[Historical Food Fortnightly is a year-long challenge series for those interested in historical foodways, or the study of how food, culture, and traditions have intersected throughout human history. Every fortnight a new themed challenge will be featured. As a participant, I take each challenge, select a relevant recipe, and prepare a historic dish. Please follow along, or join in yourself!]
One of the first things I did after getting back to Canada was check out my local farmer’s market (and I mean literally the day after arrival). I was so excited and inspired by the huge variety of fresh produce. One ingredient you absolutely cannot find in Japan is blackcurrants, so when I saw a big basket of them I knew they were destined for an historical recipe.

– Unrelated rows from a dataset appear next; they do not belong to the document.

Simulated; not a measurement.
{"formula": "La2IrSn8", "space_group": "P4/mmm", "property": "Bader charges", "method": {"name": "r²SCAN, with Bader's analysis of the density", "program": "our DFT code", "known_error": "In our tests on over 100 crystals, our DFT code's and VASP's mean charges of an element differed by 0.01 e in the median, and by about 0.3 e at most, in perchlorates, where our DFT code's match a calculation with all the electrons."}, "notes": ["Sites are numbered by element in the order of the structure's list, and are given only where an element's atoms differ by 0.05 e or more.", "A Bader charge is not an oxidation state: in a salt it's usually smaller, and in an alloy it also counts how the atoms share the space.", "Our own script averages the atoms' charges, and gives any maximum of the density on a bond between two like atoms of a non-metal or metalloid to those atoms.", "Electrons between the atoms, as in an electride, count as an atom's unless the density has a maximum there.", "The values leave out spin–orbit coupling.", "The remaining notes are on the crystal's structure and ground state.", "r²SCAN puts grey tin, the reference for Sn, about 0.1 eV per atom too far below white tin, the metal (against the real difference in Mehl et al., arXiv:2010.07168). So a metal's formation energy can be about 0.1 eV too high for each Sn atom, as our fit to measured intermetallics also finds, with a wide scatter. That changes its energy above the hull only where elemental Sn is a competing phase."], "values": {"mean_charges_e": {"La": 1.35, "Ir": -1.24, "Sn": -0.18}, "charges_of_unlike_sites_e": {"Sn1": -0.5, "Sn2": -0.43, "Sn3": 0.1}, "mean_basin_volumes_Å3": {"La": 22.5, "Ir": 24.2, "Sn": 26.8}}, "structure": {"cell": {"a": 4.763, "c": 12.507}, "sites": [["La", "2g", 0, 0, 0.3125], ["Ir", "1a", 0, 0, 0], ["Sn", "2e", 0, 0.5, 0.5], ["Sn", "2h", 0.5, 0.5, 0.3008], ["Sn", "4i", 0, 0.5, 0.1196]], "relaxed_in": "r²SCAN", "starting_structure": "a calculated one from the Alexandria database"}, "ground_state": {"method": "r²SCAN", "program": "our DFT code", "energy_above_hull_meV_per_atom": 59, "magnetic_order": "none"}, "run_times": {"this_property": ["Our DFT code, r²SCAN single point with Bader charges (11 atoms, 324 k-points): 36 s on 4 vCPUs (AMD EPYC)."]}}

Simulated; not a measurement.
{"formula": "Yb2MgOsO6", "space_group": "R-3", "property": "Mössbauer parameters", "of": {"nucleus": "189Os"}, "method": {"name": "r²SCAN", "program": "dft", "known_error": "In our tests its isomer shifts missed 5 measured ones by 0.18 mm/s on average, of a range of 5.3."}, "notes": ["The parameters are for atoms at rest. They are calculated with harder PAW data than usual. Velocities are for the γ ray of 36.2 keV. The coupling is eQVzz, for the ground level's tabulated quadrupole moment Q of +860 mb (Stone, IAEA, INDC(NDS)-0833, 2021).", "The hyperfine field rests on the calculated magnetic order, leaves out its orbital and dipolar parts, which can be as large, and isn't given as a value. It has hardly been tested at this nucleus, and may be several times off.", "The isomer shift is against a source of ¹⁸⁹Ir, from the density at the nucleus by a straight line that is fitted to the measured shifts of 5 sites. So few sites, none of them in an alloy, make the known error itself unsure, and three of them are complex ions, which we calculated in salts of our own choice. We haven't compared this nucleus's calculated couplings with measured ones.", "Spin–orbit coupling is left out, which can move the gradients at and beside Yb and Os. In our tests it moved some heavy elements' by next to nothing, and Bi's in Bi₂Se₃ by over half.", "The gradients are those of the magnetic state, whose order, uneven filling of the orbitals or slight distortion can give a site a gradient or an asymmetry that the structure's symmetry forbids.", "The gradient at Os depends on how its open d shell is filled, which spin–orbit coupling, left out here, can change. In our tests on four salts of Fe with nearly degenerate d orbitals, the splittings were mostly 1.6 to 3 times too large.", "The remaining notes are on the crystal's structure and ground state.", "r²SCAN binds trivalent Yb too weakly, by about 0.6 eV for each Yb atom beyond its usual error, and divalent YbCl₂ by 0.4, in our tests against measurement. It also puts Yb's filled 4f levels too high, which narrows the gap of a compound of divalent Yb or closes it.", "Beside the open 4f shell of trivalent Ce, Eu or Yb, the gap in r²SCAN usually opens at the 4f levels, and was 4 to 8 times too narrow in our tests on five oxides.", "The magnetic orders were compared without spin–orbit coupling, which is strong on Os, and can change which is lowest.", "r²SCAN can choose the wrong magnetic order, or give one to a crystal that really has none."], "values": {"sites": {"Os": {"isomer_shift_mm_per_s": 0.02, "contact_hyperfine_field_T": null}}}, "structure": {"cell": {"a": 5.533, "c": 13.143}, "sites": [["Yb", "6c", 0, 0, 0.2676], ["Mg", "3a", 0, 0, 0], ["Os", "3b", 0, 0, 0.5], ["O", "18f", 0.0166, 0.4111, 0.2526]], "relaxed_in": "r²SCAN", "starting_structure": "a calculated one from the Alexandria database"}, "ground_state": {"method": "r²SCAN", "program": "dft", "energy_above_hull_meV_per_atom": 50, "magnetic_order": "antiferromagnetic"}, "notes_on_the_results": {"notes": ["At Os the calculation gives a contact hyperfine field of size 105.0 T."]}, "run_times": {"this_property": ["r²SCAN single point with electric field gradients, with its SCF unconverged (20 atoms, 840 k-points, spin-polarised, 800 eV cutoff): 28 min on 32 vCPUs (Intel Xeon).", "r²SCAN single point with electric field gradients, 2 runs (20 atoms, spin-polarised, 800 eV cutoff): 20 min (840 k-points) and 36 min (378 k-points) on 32 vCPUs (Intel Xeon).", "r²SCAN single point, with its SCF unconverged (20 atoms, 392 k-points, spin-polarised): 11 min on 16 vCPUs (Intel Xeon).", "r²SCAN single point (20 atoms, 392 k-points, spin-polarised): 31 min on 32 vCPUs (Intel Xeon).", "Together these used 64 vCPU-hours."]}}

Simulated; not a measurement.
{"formula": "Zr12Zn3Al", "space_group": "P4/mmm", "property": "Bader charges", "method": {"name": "r²SCAN, with Bader's analysis of the density", "program": "our DFT code", "known_error": "In our tests on over 100 crystals, our DFT code's and VASP's mean charges of an element differed by 0.01 e in the median, and by about 0.3 e at most, in perchlorates, where our DFT code's match a calculation with all the electrons."}, "notes": ["A Bader charge is not an oxidation state: in a salt it's usually smaller, and in an alloy it also counts how the atoms share the space.", "Our own script averages the atoms' charges, and gives any maximum of the density on a bond between two like atoms of a non-metal or metalloid to those atoms.", "Electrons between the atoms, as in an electride, count as an atom's unless the density has a maximum there."], "values": {"mean_charges_e": {"Zr": 0.46, "Zn": -1.39, "Al": -1.28}, "mean_basin_volumes_Å3": {"Zr": 19.7, "Zn": 23.0, "Al": 24.1}}, "structure": {"cell": {"a": 4.352, "c": 17.401}, "sites": [["Zr", "1a", 0, 0, 0], ["Zr", "1b", 0, 0, 0.5], ["Zr", "2g", 0, 0, 0.2487], ["Zr", "4i", 0, 0.5, 0.1248], ["Zr", "4i", 0, 0.5, 0.3746], ["Zn", "1c", 0.5, 0.5, 0], ["Zn", "2h", 0.5, 0.5, 0.2486], ["Al", "1d", 0.5, 0.5, 0.5]], "relaxed_in": "r²SCAN", "starting_structure": "a calculated one from the Alexandria database"}, "ground_state": {"method": "r²SCAN", "program": "our DFT code", "energy_above_hull_meV_per_atom": 24, "magnetic_order": "none"}, "run_times": {"this_property": ["Our DFT code, r²SCAN single point with Bader charges (16 atoms, 676 k-points): 22 s on 16 vCPUs (AMD EPYC)."]}}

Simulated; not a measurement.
{"formula": "Cs2WF6", "space_group": "P-3m1", "property": "electric field gradients and quadrupole couplings", "method": {"name": "r²SCAN+U (U = 3 eV on W)", "program": "dft", "known_error": "In our tests on 74 crystals, none a known magnet or with a U, 83 quadrupole couplings lay typically 10% from the measured ones, but small ones can be far off, and in four salts with nearly degenerate d orbitals Fe's Mössbauer splittings were mostly 1.6 to 3 times too large."}, "notes": ["The gradients are for atoms at rest. Vzz is the tensor's principal value of largest size. A coupling is the size of eQVzz/h, for the isotope's tabulated quadrupole moment Q (Stone, IAEA, INDC(NDS)-0833, 2021).", "Spin–orbit coupling is left out, which can move the gradients at and beside W. In our tests it moved some heavy elements' by next to nothing, and Bi's in Bi₂Se₃ by over half.", "We haven't compared a gradient at W with measurement, so the known error doesn't cover it.", "The gradients are those of the magnetic state, whose order, uneven filling of the orbitals or slight distortion can give a site a gradient or an asymmetry that the structure's symmetry forbids. Where it makes a site's atoms differ, the largest is given. An NQR line leaves out the hyperfine field of that order, which would split it.", "The remaining notes are on the crystal's structure and ground state.", "The gap in r²SCAN+U may be too narrow, but a U on Mo or W can also open a gap in a crystal that is really a metal.", "The magnetic orders were compared without spin–orbit coupling, which is strong on W, and can change which is lowest.", "r²SCAN+U can choose the wrong magnetic order, or give one to a crystal that really has none."], "caution": "The crystal's structure or ground state is in some doubt; see the notes after the results.", "values": {"sites": {"Cs": {"Vzz_1e21_V_per_m2": 1.11, "asymmetry": 0.0, "Vzz_axis": "along c", "isotope": "133Cs", "quadrupole_coupling_size_MHz": 0.092, "highest_NQR_line_MHz": 0.02}, "W": {"Vzz_1e21_V_per_m2": 39.7, "asymmetry": 0.0}, "F": {"Vzz_1e21_V_per_m2": 8.07, "asymmetry": 0.34}}}, "structure": {"cell": {"a": 6.288, "c": 5.029}, "sites": [["Cs", "2d", "1/3", "2/3", 0.2978], ["W", "1a", 0, 0, 0], ["F", "6i", 0.15, 0.85, 0.7765]], "relaxed_in": "r²SCAN+U (U = 3 eV on W)", "starting_structure": "a calculated one, made by putting other elements into a structure from the Materials Project or the Crystallography Open Database and relaxing it with the learned potential PET-OMat"}, "ground_state": {"method": "r²SCAN+U", "program": "dft", "energy_above_hull_meV_per_atom": 0, "magnetic_order": "ferromagnetic", "kind_of_order_is_decided_in_this_method": false}, "notes_on_the_results": {"notes": ["The remaining notes are on the crystal's structure and ground state.", "The lowest calculated mixture of competing phases rests on the fitted energy of W, with which that metal's compounds are usually off by 0.1 eV for each of its atoms, and seldom by over 0.3. Alloys and other metal-rich compounds of W are left out in r²SCAN+U, and one of them might lower the mixture.", "The magnetic order is undecided, since the lowest states are too close to rank with confidence.", "The electrons with a U may settle in several states, and this is the lowest that a search found in this cell."]}, "run_times": {"this_property": ["r²SCAN+U single point with electric field gradients (9 atoms, 252 k-points, spin-polarised): 25 s on 4 vCPUs (Intel Xeon)."]}}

I’m way behind on my HFF challenges, so I felt it was a great opportunity to play a little catch-up. I used pretty basic recipes for fruit pies and pastry dough, which I found in Miss Beecher’s Domestic Receipt Book at Feeding America. The author, Catharine Beecher, was a well-known educator and home economist, so I felt she was a trusted source (sidenote: her sister is Harriet Beecher Stowe, author of Uncle Tom’s Cabin!).
13. Pies (June 17 – June 30) Make a pie! Meat, fruit, sweet or savory; traditional pies, hand pies, standing pies, or galottes – get creative, but make sure it’s documented!
I was a bit nervous about this pie, and unfortunately it turns out I had good reason to be. Firstly, with no specific measurement of sugar, I added far less than I needed and the pie was extremely bitter. Secondly, with fresh, juicy berries and no thickener, the pie turned into a watery mess. The pastry was alright – not the best ever, but not awful either. It maybe could have done with a touch of sugar and an egg wash on top to make it more golden.
- I used about 1/4 cup of sugar, and it was not enough. I think at least double is necessary.
- I halved the ingredients for the crust (~2 cups of flour and 3/4 cup of butter) and it was the perfect amount for a top and bottom crust.
- I baked for an hour at 350F.
- The pie filling really needs some kind of thickener like cornstarch.